Employment Minister Stuart Robert’s inability or unwillingness to disclose key financial details means he should be treated in the same way as former attorney-general Christian Porter who resigned last year over the operation of a blind trust set up to accept donations for his defamation proceedings against the ABC, Senate estimates has heard.
A Crikey investigation into Robert’s blind trust and investments raised a series of unanswered questions about the minister’s financial dealings, Labor Senator Murray Watt said. He asked Trade Minister Simon Birmingham why Robert had not met the same fate as Porter.
“Minister Porter could not say who those donors were,” Watt said. “It was, to use the prime minister’s words, the inability for minister Porter to be able to practically provide further information because of the blind nature of those arrangements that is what prevented minister Porter from conclusively ruling out a perceived conflict.
“Minister Robert sets up a blind trust but has yet to disclose the name of it. He doesn’t disclose the identity of the trustee. He doesn’t know what’s going on inside. He can’t rule out conflicts of interest. How is that different?”
The trust first came to light after David Hardaker’s series into Brother Stuie, his financial dealings and his powerful friends. The series found Robert, while working as minister for the National Disability Insurance Scheme (NDIS) between 2019 and 2021, was a co-director of a company that made investments with and for Robert, and was registered at the same address as his co-director’s NDIS-linked companies.
He also had shares in a junior mining company called Atlas Iron, the sale of which led to a windfall for Robert, known as Brother Stuie by Prime Minister Scott Morrison for their shared Pentecostal beliefs.
It’s not clear who manages Robert’s blind trust.
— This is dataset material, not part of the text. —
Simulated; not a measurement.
{"formula": "Ta4AlC3", "space_group": "P6_3/mmc", "property": "dilute substitutional solute", "of": {"solute": "As"}, "method": {"name": "r²SCAN supercell, relaxed in a fixed cell and corrected for its strain", "program": "dft", "known_error": "In pure non-magnetic metals, plain r²SCAN missed 22 measured heats of solution by 0.13 eV on average and up to 0.5, 32 changes of volume by 0.6 Å³ and up to 3.8, with transition metals' the worst, and 18 bindings with a vacancy by 0.07 eV and up to 0.2, and all three heats at saturation were 0.3 to 0.7 eV too high; no compound was checked."}, "notes": ["One atom of As took the place of one of Al or Ta or C in a supercell of 112 atoms that repeats every 8.3 Å, and the atoms were relaxed in the fixed cell. Each of five unlike sites was calculated.", "An element's sites are numbered in the order in which the structure lists them.", "The values leave out spin–orbit coupling."], "caution": "The crystal's structure or ground state is in some doubt; see the notes after the results.", "values": {"replaces": "Al", "heat_of_solution_from_its_element_eV": 0.94, "chemical_potential_of_the_replaced_atom_for_that_heat_from_its_element_eV": -0.16, "heat_of_solution_at_saturation_eV": 2.03, "change_of_volume_Å3_per_solute_atom": -1.2}, "structure": {"cell": {"a": 3.125, "c": 24.167}, "sites": [["Ta", "4e", 0, 0, 0.1574], ["Ta", "4f", "1/3", "2/3", 0.0553], ["Al", "2c", "1/3", "2/3", 0.25], ["C", "2a", 0, 0, 0], ["C", "4f", "1/3", "2/3", 0.6079]], "relaxed_in": "r²SCAN", "starting_structure": "a measured one from the Crystallography Open Database"}, "ground_state": {"method": "r²SCAN", "program": "dft", "energy_above_hull_meV_per_atom": 4, "magnetic_order": "none"}, "notes_on_the_results": {"notes": ["Its heat of solution on Al is 0.94 eV, counted from black As (space group Cmce, not its usual form). That is for the growth of the host that favours the solute most, with a chemical potential, counted from the element at 0 K, of −0.16 eV for Al, in equilibrium with solid TaAl₃ from the Materials Project, solid Ta₆C₅ (structure by analogy) and solid Ta₃AlC₂ from the Materials Project. The heat would be 2.92 eV on Ta1, 3.61 eV on C1, 3.94 eV on C2 and 4.49 eV on Ta2, in the growth that favours each. At saturation the heat on Al is 2.03 eV, with chemical potentials, counted from the elements at 0 K, of −1.10 eV for As and −0.16 eV for Al, in equilibrium with solid TaAl₃ from the Materials Project, solid Ta₆C₅ (structure by analogy), solid Ta₃AlC₂ from the Materials Project and solid AlAs from the Materials Project. That heat depends on how stable solid Ta₆C₅ really is, for which only a predicted structure was used. The higher the heat at saturation, the less dissolves.", "With the As on Al, relaxing moves the nearest atoms: 6 Ta by 0.05 Å inwards; 6 Al by 0.09 Å outwards on average. The As stays on the site, and as nearest neighbours has 6 Ta at 2.83 Å and 6 Al at 3.20 to 3.24 Å. By the cell's stress and the host's bulk modulus, each atom of As would shrink the crystal by 1.2 Å³, or 10% of a mean atom's volume. This state has no moments, and no run started with one on the solute.", "On Ta1 the As would change the volume by +3.9 Å³, ends 1.12 Å off the site, and has 3 Al at 2.51 Å and 3 C at 2.99 Å. On C1 it would change the volume by +13.2 Å³, and has 6 Ta at 2.45 Å. On C2 it would change the volume by +12.3 Å³, and has 6 Ta at 2.40 to 2.49 Å. On Ta2 it would change the volume by +0.3 Å³, and has 6 C at 2.07 to 2.37 Å.", "No site between the atoms was calculated. Each cell was relaxed again after the As had been pushed 0.3 Å off its place, so that no symmetry could hold it. That gained no more than 0.02 eV. A lower form may still have been missed. Zero-point motion and the entropy of vibrations are left out.", "The remaining notes are on the crystal's structure and ground state.", "Learned potentials relaxed some other structures of this formula and put them higher, and DFT didn't calculate them, so one may still be lower."]}, "run_times": {"this_property": ["Choice of a supercell, 2 runs: 1 s each on 16 vCPUs (AMD EPYC).", "r²SCAN single point (16 atoms, 1,029 k-points): 64 s on 16 vCPUs (AMD EPYC).", "r²SCAN single point, 12 runs: from 58 s (16 atoms, 1,029 k-points) to 4.4 min (112 atoms, 147 k-points) on 16 vCPUs (AMD EPYC), summing to 29 min.", "r²SCAN relaxation in a fixed cell, 15 runs (112 atoms, 32 k-points): from 60 s (5 steps) to 5.9 min (6 steps) on 16 vCPUs (AMD EPYC), summing to 43 min.", "Together these used 20 vCPU-hours.", "Its runs, timed or not, include those on the perfect crystal, but not any shared ones behind its elements' energies and its competing phases."]}}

His register of interests, thanks to the blind trust, is now a blank page.
Birmingham said that although he was sure Robert had complied with all relevant declarations to ensure a conflict of interest was avoided, the “fundamental point” of blind trusts were so that that a minister “can disclose all direct knowledge and responsibility and handling of assets they may own and invest those in another” that they didn’t have a line of sight over.
Watt said he wasn’t advocating for parliamentary members to be banned from using blind trusts.
Questions on whether the prime minister or his office discussed the blind trust with Robert — including the name of the blind trust or the identity of the trustee, and dates of advice or payments — were taken on notice by Birmingham.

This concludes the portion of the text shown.